**WHAT YOU WILL DO**
According to the text excerpt on fitness and exercise principles, which five factors are classified as components of "motor" fitness?

**TEXT EXCERPT**
Improving the first three components of fitness listed above will have a positive impact on body composition and will result in less fat. Excessive body fat detracts from the other fitness components, reduces performance, detracts from appearance, and negatively affects one’s health.
Factors such as speed, agility, muscle power, eye-hand coordination, and eye-foot coordination are classified as components of “motor” fitness. These factors affect a soldier’s survivability on the battlefield. Appropriate training can improve these factors within the limits of each soldier’s potential. The Army’s fitness program seeks to improve or maintain all the components of physical and motor fitness through sound, progressive, mission-specific physical training for individuals and units.

Principles of Exercise
Adherence to certain basic exercise principles is important for developing an effective program. The principles of exercise apply to everyone at all levels of physical training, from the Olympic-caliber athlete to the weekend jogger. They also apply to fitness training for military personnel.

**DATASET CONTENT**

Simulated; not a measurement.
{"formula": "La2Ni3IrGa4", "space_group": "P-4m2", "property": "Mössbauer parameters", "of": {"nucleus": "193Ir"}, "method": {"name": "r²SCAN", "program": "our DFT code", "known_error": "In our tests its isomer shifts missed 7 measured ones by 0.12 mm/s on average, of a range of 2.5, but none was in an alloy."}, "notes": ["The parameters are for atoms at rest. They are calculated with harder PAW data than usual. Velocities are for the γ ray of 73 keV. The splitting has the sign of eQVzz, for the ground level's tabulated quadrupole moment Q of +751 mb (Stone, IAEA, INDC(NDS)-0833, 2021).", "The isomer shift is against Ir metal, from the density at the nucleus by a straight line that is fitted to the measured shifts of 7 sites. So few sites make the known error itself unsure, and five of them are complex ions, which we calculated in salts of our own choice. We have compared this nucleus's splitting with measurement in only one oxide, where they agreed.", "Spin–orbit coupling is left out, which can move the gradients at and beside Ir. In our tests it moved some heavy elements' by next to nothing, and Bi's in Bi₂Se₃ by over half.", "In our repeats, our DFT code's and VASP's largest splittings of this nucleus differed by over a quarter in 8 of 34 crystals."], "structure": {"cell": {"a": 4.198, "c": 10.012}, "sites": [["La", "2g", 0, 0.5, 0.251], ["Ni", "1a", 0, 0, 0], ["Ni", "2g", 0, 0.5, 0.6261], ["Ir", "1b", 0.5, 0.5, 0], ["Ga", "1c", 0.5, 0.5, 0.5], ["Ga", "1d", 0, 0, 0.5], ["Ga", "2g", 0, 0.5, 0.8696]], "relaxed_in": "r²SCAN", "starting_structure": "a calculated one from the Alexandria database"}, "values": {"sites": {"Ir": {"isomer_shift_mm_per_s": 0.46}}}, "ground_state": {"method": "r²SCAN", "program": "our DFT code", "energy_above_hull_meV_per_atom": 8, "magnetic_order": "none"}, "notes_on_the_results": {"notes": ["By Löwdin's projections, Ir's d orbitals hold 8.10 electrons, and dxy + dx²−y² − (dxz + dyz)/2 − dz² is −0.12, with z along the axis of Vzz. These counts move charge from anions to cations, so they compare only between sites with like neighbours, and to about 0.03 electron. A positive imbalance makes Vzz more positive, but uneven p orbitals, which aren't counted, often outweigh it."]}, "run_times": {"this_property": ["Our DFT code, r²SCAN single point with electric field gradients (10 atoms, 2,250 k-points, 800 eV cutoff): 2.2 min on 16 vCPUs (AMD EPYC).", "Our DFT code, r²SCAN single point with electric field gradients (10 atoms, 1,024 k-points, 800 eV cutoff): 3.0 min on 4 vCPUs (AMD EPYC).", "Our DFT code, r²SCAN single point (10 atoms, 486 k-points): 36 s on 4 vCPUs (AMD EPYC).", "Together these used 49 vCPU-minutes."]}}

**ANSWER TO THIS TASK**
Speed, agility, muscle power, eye-hand coordination, and eye-foot coordination.